Today marks the 10th anniversary of Bazel’s public announcement so this is the perfect moment to reflect on what the next generation of build systems in the Bazel ecosystem may look like.

I write this with the inspiration that comes from attending the first ever conference on Buildbarn, one of the many remote execution systems for Bazel. In the conference, Ed Schouten, the creator of Buildbarn, presented Bonanza: a skunkworks reimagination of Bazel for truly large builds.

In this article, I want to dive into what Bonanza is and what similar projects to “replace Bazel” have existed. To get there though, we need to start first with a critique of the current implementation of Bazel.

Problems scaling up

The predecessor to Bazel, Blaze, is a build system designed at Google for Google’s monorepo scale. Blaze grew over the years assuming:

that every engineer had a beefy workstation under their desk;
that remote execution was expected to be used by default;
that the remote execution cluster was reachable through a fast and low latency network; and
that each office had physical hardware hosting a local cache of remote build artifacts.

These assumptions allowed Blaze to “scale up” to the very large codebase that Google builds, but they came with some downsides.

One consequence of these assumptions is that the Bazel process—confusingly named the “Bazel server”—that runs on your machine is very resource hungry. The reason is that this process has to scan the source tree to understand the dependency graph and has to coordinate thousands of RPCs against a remote cluster—two operations that aren’t cheap. What’s worse is that the Bazel server process is stateful: at start up, Bazel goes through the expensive steps of computing the analysis graph from disk and, to prevent redoing this work in every build, Bazel keeps this graph in its in-memory “analysis cache”.

The analysis cache is fragile. The Bazel server process may auto-restart, and certain flags used to control the build cause the cache to be discarded. These are not rare flags, no: these include basic flags like -c to change the compilation mode from debug to release, among many others. Cache discards are very intrusive to user workflows because an iterative build that would have taken a second now takes maybe thirty, for example.

This user experience degradation makes Bazel’s front-page claim of being fast hard to believe. Bazel is really fast at running gigantic builds from scratch and it is really efficient when executing incremental builds. But the problem is that “truly incremental builds” are a rarity, so you end up paying the re-analysis cost many more times than is necessary. If you run Bazel in a CI environment, you know that these costs are far from negligible because every single Bazel process invocation on a fresh CI node can take minutes to “warm up”.
·····
List the four assumptions under which, according to the article on Bazel, Blaze grew over the years.
·····
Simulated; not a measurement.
{"formula": "Hf4Mn3Ru", "space_group": "P4/mmm", "property": "Bader charges", "method": {"name": "r²SCAN, with Bader's analysis of the density", "program": "our DFT code", "known_error": "In our tests on over 100 crystals, our DFT code's and VASP's mean charges of an element differed by 0.01 e in the median, and by about 0.3 e at most, in perchlorates, where our DFT code's match a calculation with all the electrons."}, "notes": ["Sites are numbered by element in the order of the structure's list, and are given only where an element's atoms differ by 0.05 e or more.", "A Bader charge is not an oxidation state: in a salt it's usually smaller, and in an alloy it also counts how the atoms share the space.", "Our own script averages the atoms' charges, and gives any maximum of the density on a bond between two like atoms of a non-metal or metalloid to those atoms.", "Electrons between the atoms, as in an electride, count as an atom's unless the density has a maximum there.", "The values leave out spin–orbit coupling.", "The remaining notes are on the crystal's structure and ground state.", "r²SCAN can give a metal moments that are too large, or that the real one lacks, and can choose the wrong order.", "r²SCAN's large moments on Mn made several metals' volumes over 5% too large in our tests."], "caution": "The crystal's structure or ground state is in some doubt; see the notes after the results.", "values": {"mean_charges_e": {"Hf": 1.2, "Mn": -1.05, "Ru": -1.65}, "charges_of_unlike_sites_e": {"Hf1": 1.04, "Hf2": 1.37, "Mn1": -0.79, "Mn2": -1.18}, "mean_basin_volumes_Å3": {"Hf": 14.4, "Mn": 17.6, "Ru": 21.2}}, "structure": {"cell": {"a": 3.197, "c": 12.868}, "sites": [["Hf", "2g", 0, 0, 0.1363], ["Hf", "2g", 0, 0, 0.3731], ["Mn", "1c", 0.5, 0.5, 0], ["Mn", "2h", 0.5, 0.5, 0.2487], ["Ru", "1d", 0.5, 0.5, 0.5]], "relaxed_in": "r²SCAN", "starting_structure": "a calculated one from the Alexandria database"}, "ground_state": {"method": "r²SCAN", "program": "our DFT code", "energy_above_hull_meV_per_atom": 101, "magnetic_order": "ferromagnetic", "kind_of_order_is_decided_in_this_method": false}, "notes_on_the_results": {"notes": ["The remaining notes are on the crystal's structure and ground state.", "The magnetic order is undecided, since the lowest states are too close to rank with confidence."]}, "run_times": {"this_property": ["Our DFT code, r²SCAN single point with Bader charges (8 atoms, 784 k-points, spin-polarised): 3.0 min on 4 vCPUs (AMD EPYC)."]}}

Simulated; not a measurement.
{"formula": "Mg2Pd3Ag", "space_group": "P-3m1", "property": "electric field gradients and quadrupole couplings", "method": {"name": "r²SCAN", "program": "our DFT code", "known_error": "In our tests on 74 crystals, 83 quadrupole couplings of various elements lay typically 10% from the measured ones, and within 25% four times in five, though small ones can be far off."}, "notes": ["The gradients are for atoms at rest. Vzz is the tensor's principal value of largest size. A coupling is the size of eQVzz/h, for the isotope's tabulated quadrupole moment Q (Stone, IAEA, INDC(NDS)-0833, 2021). A site's number counts its element's sites in the structure's order."], "caution": "Some of these results are doubtful; see the notes after them.", "structure": {"cell": {"a": 4.458, "c": 5.483}, "sites": [["Mg", "2d", "1/3", "2/3", 0.1811], ["Pd", "1a", 0, 0, 0], ["Pd", "2d", "1/3", "2/3", 0.6846], ["Ag", "1b", 0, 0, 0.5]], "relaxed_in": "r²SCAN", "starting_structure": "a guess, made by putting other elements into another crystal's structure, and relaxing or resizing it with learned potentials"}, "values": {"sites": {"Mg": {"Vzz_1e21_V_per_m2": 0.26, "asymmetry": 0.0, "Vzz_axis": "along c (towards a neighbouring Pd)", "isotope": "25Mg", "quadrupole_coupling_size_MHz": 1.25, "highest_NQR_line_MHz": 0.375}, "Pd1": {"Vzz_1e21_V_per_m2": -5.28, "asymmetry": 0.0, "isotope": "105Pd", "quadrupole_coupling_size_MHz": 84.3, "highest_NQR_line_MHz": 25.3}, "Pd2": {"Vzz_1e21_V_per_m2": 2.67, "asymmetry": 0.0, "isotope": "105Pd", "quadrupole_coupling_size_MHz": 42.6, "highest_NQR_line_MHz": 12.8}, "Ag": {"Vzz_1e21_V_per_m2": -1.95, "asymmetry": 0.0}}}, "ground_state": {"method": "r²SCAN", "program": "our DFT code", "energy_above_hull_meV_per_atom": 1, "magnetic_order": "none"}, "notes_on_the_results": {"notes": ["The gradient at Pd1 and Pd2 is what is left of large parts that cancel. In our repeats of gradients over 0.3 × 10²¹ V/m² that passed our other checks, our DFT code's and VASP's sizes differed by over a quarter at 3 of 36 sites of Pd and 12 of 55 of Pt.", "At Pd1, Pd2 and Ag, a coarser mesh of k-points may change the gradient by up to a quarter, or by 0.04 × 10²¹ V/m² where it is small."]}, "run_times": {"this_property": ["Our DFT code, r²SCAN single point with electric field gradients (6 atoms, 3,888 k-points): 12 s on 16 vCPUs (AMD EPYC).", "Our DFT code, r²SCAN single point with electric field gradients (6 atoms, 2,304 k-points): 22 s on 4 vCPUs (AMD EPYC).", "Together these used 4.7 vCPU-minutes."]}}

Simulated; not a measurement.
{"formula": "YRh3B2", "space_group": "P6/mmm", "property": "surface energy and work function", "of": {"face": "(1 1 -2 1)", "termination": "half a plane of Rh, with YRh2B2 at 1.02 Å beneath it as cut"}, "method": {"name": "r²SCAN on a slab", "program": "dft", "known_error": "In our r²SCAN tests, work functions were 0.2 eV too low on average and up to 0.7 (37 faces of 16 crystals), and five elements' mean surface energies within 21% of measurement; compounds' are untested."}, "notes": ["The surface stress is rough: in our test on one face of a metal, it went from 0.8 to 1.9 N/m with the mesh and the thickness.", "The cut leaves half of one plane on each side, and a face that ends in a whole plane can have very different values.", "The slab is bare and stoichiometric. A learned potential (PET-OMat) chose its cut and starting positions, from which r²SCAN relaxed it. A reconstruction may have been missed, and no other thickness was tried."], "structure": {"cell": {"a": 5.394, "c": 3.114}, "sites": [["Y", "1a", 0, 0, 0], ["Rh", "3g", 0.5, 0, 0.5], ["B", "2c", "1/3", "2/3", 0]], "relaxed_in": "r²SCAN", "starting_structure": "a calculated one from the Materials Project", "slab": {"atoms": 72, "thickness_A": 12.2, "surface_cell": {"a": 8.24, "b": 9.34, "gamma": 90.0}}}, "values": {"surface_energy_J_per_m2": 1.91, "work_function_eV": 4.2, "tensile_surface_stress_averaged_over_directions_N_per_m": 2.4, "outer_atoms_move_out_from_slab_middle_A": {"Rh": -0.34}}, "ground_state": {"method": "r²SCAN", "program": "dft", "energy_above_hull_meV_per_atom": 2, "magnetic_order": "none"}, "notes_on_the_results": {"notes": ["The cut breaks 20.8 Y–Rh (3.11 Å), 18.2 Rh–Rh (2.70 to 3.11 Å), 15.6 Rh–B (2.20 Å), 10.4 Y–B (3.11 Å) and 2.6 Y–Y (3.11 Å) bonds per nm², for the two new faces together.", "Another cut of this face gives 1.92 J/m², as the mean of its two sides."]}, "run_times": {"this_property": ["The learned potential PET-OMat, first guess at the structure, which DFT may not use (6 atoms): 9 s on 4 vCPUs (AMD EPYC).", "The learned potential PET-OMat, screening and relaxations of candidate slabs, 3 runs (at most 112 atoms): from 41 s (1 face) to 4.0 min (11 faces) on 16 vCPUs (AMD EPYC), summing to 6.1 min.", "r²SCAN relaxation in a fixed cell, 6 runs (cell with vacuum): from 13 s (18 atoms, 84 k-points, 4 steps) to 92 s (36 atoms, 36 k-points, 6 steps) on 16 vCPUs, summing to 5.6 min.", "r²SCAN single point, 8 runs: from 12 s (12 atoms, 1,386 k-points) to 86 s (60 atoms, 66 k-points, cell with vacuum) on 16 vCPUs (AMD EPYC), summing to 6.3 min.", "r²SCAN single point, 2 runs (6 atoms): 41 s (2,592 k-points) and 43 s (2,772 k-points) on 4 vCPUs (Intel Xeon).", "Together these used 4.9 vCPU-hours.", "These runs were for 6 cuts of its faces together."]}}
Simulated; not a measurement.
{"formula": "K3Nb3O6(BO3)2", "space_group": "P31m", "property": "orbital make-up of the electronic states", "method": {"name": "r²SCAN, with Löwdin's projections of the states", "program": "our DFT code", "known_error": "In our tests on 61 crystals, our DFT code and VASP agreed within 0.05 eV on a centre and 1 point on a share nine times in ten, but another choice of orbitals often changes a share by 10 to 60% of itself, and typically moves a centre by 0.1 eV, or by 0.3 for an early metal's d and 0.7 for a metal's p."}, "notes": ["Our DFT code projects the states on free atoms' orbitals, made orthogonal by Löwdin's method, and our own script averages over energy, so counts and shares are approximate.", "A shell's centre is the mean energy of the middle 80% of its filled states, over all its element's atoms, and its marks are the means around their 10% and 90% points. Its count includes its share of the bonds, so a formally empty shell has one too.", "What a shell has below the lowest energy that is counted, as in the 2s bands of N, O and F, is left out, so its count can be short.", "Energies are from the valence-band top, and states are counted down to −12 eV, or −17 for K 3p. A shell may have gaps between its marks, so its centre is a mean and needn't be a level. Weight in a distant band can pull a mark far out, and the centre too.", "The shares of the highest filled and the lowest empty state are means over any states that are degenerate with them. Those within 0.3 eV can differ, since a flatter band nearby can outweigh that state.", "The rest of the states lies in shells that aren't named, such as most elements' outer s, or in no orbital, as between the atoms. Most metals' empty p shells aren't projected on, so their neighbours' counts and shares take in part of that weight.", "The remaining notes are on the crystal's structure and ground state.", "The gap in r²SCAN is typically 20 to 30% too narrow, by our tests."], "structure": {"cell": {"a": 8.802, "c": 3.954}, "sites": [["K", "3c", 0.4039, 0, 0], ["Nb", "3c", 0.7538, 0, 0.4809], ["B", "2b", "1/3", "2/3", 0.5172], ["O", "3c", 0.1796, 0, 0.5126], ["O", "3c", 0.7379, 0, 0.0157], ["O", "6d", 0.1879, 0.6847, 0.5177]], "relaxed_in": "r²SCAN", "starting_structure": "a calculated one from the Materials Project"}, "values": {"filled_shells": {"K 3p": {"electrons_per_atom": 6.0, "centre_eV": -11.39, "lower_mark_eV": -11.5, "upper_mark_eV": -11.3}, "Nb 4d": {"electrons_per_atom": 2.5, "centre_eV": -3.6, "lower_mark_eV": -5.9, "upper_mark_eV": -1.8}, "B 2p": {"electrons_per_atom": 1.1, "centre_eV": -4.33, "lower_mark_eV": -5.7, "upper_mark_eV": -2.3}, "O 2p": {"electrons_per_atom": 4.9, "centre_eV": -2.34, "lower_mark_eV": -5.5, "upper_mark_eV": -0.4}}, "shares_within_0.3_eV_of_the_valence_band_top_percent": {"O 2p": 97, "Nb 4d": 1, "the rest": 1}, "shares_within_0.3_eV_of_the_conduction_band_bottom_percent": {"Nb 4d": 84, "O 2p": 10, "B 2p": 4, "the rest": 2}, "shares_of_the_highest_filled_state_percent": {"O 2p": 98, "Nb 4d": 1, "the rest": 1}, "shares_of_the_lowest_empty_state_percent": {"Nb 4d": 87, "O 2p": 7, "B 2p": 5, "the rest": 1}}, "ground_state": {"method": "r²SCAN", "program": "our DFT code", "energy_above_hull_meV_per_atom": 0, "magnetic_order": "none"}, "notes_on_the_results": {"notes": ["The highest energy at which K 3p holds most of the states is −11.26 eV, and the next band begins 4.35 eV above that."]}, "run_times": {"this_property": ["Our DFT code, r²SCAN single point with density of states (20 atoms, 112 k-points, 896-point k-mesh for the density of states): 36 s on 16 vCPUs (AMD EPYC)."]}}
·····
» Answer space:
- Every engineer had a beefy workstation under their desk.
- Remote execution was expected to be used by default.
- The remote execution cluster was reachable through a fast and low latency network.
- Each office had physical hardware hosting a local cache of remote build artifacts.